Text:
- - - -

Differentiation Of fractions and Negative Powers: $y=-3/\sqrt[3]{x}$ I am stuck with this concept, just can't get my head around it.
I am differentiating fractions and negative powers, I have this question to solve which I just cannot figure out:
$$y=-3/\sqrt[3]{x}$$  
Can somebody help? With working shown so that i can understand the process
 A: $$y \,=\, \dfrac{-3}{\sqrt[\large 3]{x}} \,= \,-3x^{-1/3}$$
Now use the power rule to differentiate y with respect to x: 

Let $c$ be a constant. Then for any $n \neq 0$, (including $n = \pm \dfrac ab $, where $a, b\neq 0$ )
  $$\large y = c\,x^{\,n} \;\implies\; \frac{dy}{dx} =n\cdot c\,x^{\,n-1}$$

In your case, $\;c = -3,\;$ and $\;n\, =\, -\dfrac{1}{3}$.
Applied here, we have $$y \,=\,-3x^{-1/3}\;\;\implies\;\;\frac{dy}{dx} = -(1/3)(-3)\,\large x^{-\large\frac13 - 1} = x^{\large -\frac13 - \large\frac33} = x^{-\frac 43} = \frac{1}{x^{(4/3)}}$$
A: $$y'=-3x^{-1/3}=-3\cdot \frac{-1}{3}x^{-1/3-1}=x^{-4/3}=\frac{1}{x^{4/3}}$$
A: Take the identities d(fg)/dx=d(f)g+fd(g), dx/dx=1, and dc/dx=0 for constants c. From these you can not only derive the formula amWhy gave for integer powers (not zero), but also show it holds for other powers, by taking advantage of the fact that a more elaborate expression like 2x/2 will yield a more elaborate derivative.
A: Just in case anybody hasn't seen how to prove the power rule for fractional powers...
$\displaystyle y(x)=-3\frac{1}{\sqrt[3]{x}}\Rightarrow [y(x)]^3=-27\frac{1}{x}=-27x^{-1}$.
Now differentiate implicitly with respect to $x$ using the Chain Rule:
$\displaystyle3y^2\cdot\frac{dy}{dx}=27x^{-2}$
$\displaystyle\Rightarrow \frac{dy}{dx}=9\frac{x^{-2}}{y^2}=9\frac{x^{-2}}{\left(\frac{-3}{x^{1/3}}\right)^2}$
$\displaystyle=\frac{9x^{-2}}{\frac{9}{x^{2/3}}}=x^{-2+2/3}=x^{-4/3}=\frac{3}{\sqrt[3]{x^4}}$

- - - -

According to the text above on differentiating fractions and negative powers, which rule is used to "differentiate implicitly" with respect to x?

Raw data:
- - - -

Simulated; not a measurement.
{"formula": "La6Co13Sb", "space_group": "I4/mcm", "property": "Mössbauer parameters", "of": {"nucleus": "121Sb"}, "method": {"name": "r²SCAN", "program": "dft", "known_error": "In our tests its isomer shifts missed 16 measured ones by 0.5 mm/s on average, and its quadrupole couplings missed 83 measured ones of various elements, three of them Sb's, by 10% in the median."}, "notes": ["The parameters are for atoms at rest. Velocities are for the γ ray of 37.13 keV. The coupling is eQVzz, for the ground level's tabulated quadrupole moment Q of −543 mb (Stone, IAEA, INDC(NDS)-0833, 2021).", "The hyperfine field rests on the calculated magnetic order, leaves out its orbital and dipolar parts, and isn't given as a value. At Sb in Pd₂MnSb it was 15% too large (Phys. Rev. C 13, OSTI 7362589).", "The isomer shift is against InSb, from the density at the nucleus by a straight line that is fitted to the measured shifts of 16 sites. In our tests that line put InSb itself at +0.47 mm/s, and not at zero. How well it ranks similar crystals hasn't been tested.", "Spin–orbit coupling is left out, which can move the gradients at and beside Sb. In our tests it moved some heavy elements' by next to nothing, and Bi's in Bi₂Se₃ by over half.", "The gradients are those of the magnetic state, whose order, uneven filling of the orbitals or slight distortion can give a site a gradient or an asymmetry that the structure's symmetry forbids.", "The remaining notes are on the crystal's structure and ground state.", "r²SCAN puts the magnetic metals Cr, Fe and Co too low in energy beside many of their compounds, so one that has been made can seem unstable, most of all where that element is among its competing phases.", "r²SCAN can give a metal moments that are too large, or that the real one lacks, and can choose the wrong order."], "caution": "Some of these results are doubtful; see the notes after them.", "structure": {"cell": {"a": 7.975, "c": 23.832}, "sites": [["La", "8f", 0, 0, 0.1024], ["La", "16l", 0.1554, 0.6554, 0.1825], ["Co", "4d", 0, 0.5, 0], ["Co", "16k", 0.0635, 0.2103, 0], ["Co", "16l", 0.1128, 0.6128, 0.4139], ["Co", "16l", 0.1789, 0.6789, 0.0546], ["Sb", "4a", 0, 0, 0.25]], "relaxed_in": "r²SCAN", "starting_structure": "a calculated one from the Materials Project"}, "values": {"sites": {"Sb": {"isomer_shift_mm_per_s": 1.47, "quadrupole_coupling_mm_per_s": 0.12, "Vzz_1e21_V_per_m2": -0.28, "asymmetry": 0, "Vzz_axis": "along c (towards a neighbouring La)", "contact_hyperfine_field_T": null}}}, "ground_state": {"method": "r²SCAN", "program": "dft", "energy_above_hull_meV_per_atom": 16, "magnetic_order": "ferromagnetic"}, "notes_on_the_results": {"notes": ["At Sb, a coarser mesh of k-points changes the quadrupole coupling by 0.01 mm/s.", "At Sb the calculation gives a contact hyperfine field of −11.7 T, counted as positive along the crystal's net spin moment.", "By Löwdin's projections, Sb's valence shell holds 1.52 s and 3.85 p electrons, of which the p orbital along the axis of Vzz holds 1.28 electrons, and the two across it 1.28 each on average. These counts move charge from anions to cations, so they compare only between sites with like neighbours, and to about 0.03 electron. In our tests an imbalance of under 0.2 electron followed the gradient poorly. In a few test crystals an s electron was worth about −19 mm/s of shift, and a p electron +1."]}, "run_times": {"this_property": ["r²SCAN single point with electric field gradients, 2 runs (40 atoms, spin-polarised): 3.0 min (72 k-points) and 3.8 min (147 k-points) on 16 vCPUs (AMD EPYC).", "r²SCAN single point (40 atoms, 200 k-points, spin-polarised): 7.6 min on 16 vCPUs (AMD EPYC).", "Together these used 3.8 vCPU-hours."]}}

- - - -

Exercise response: The Chain Rule.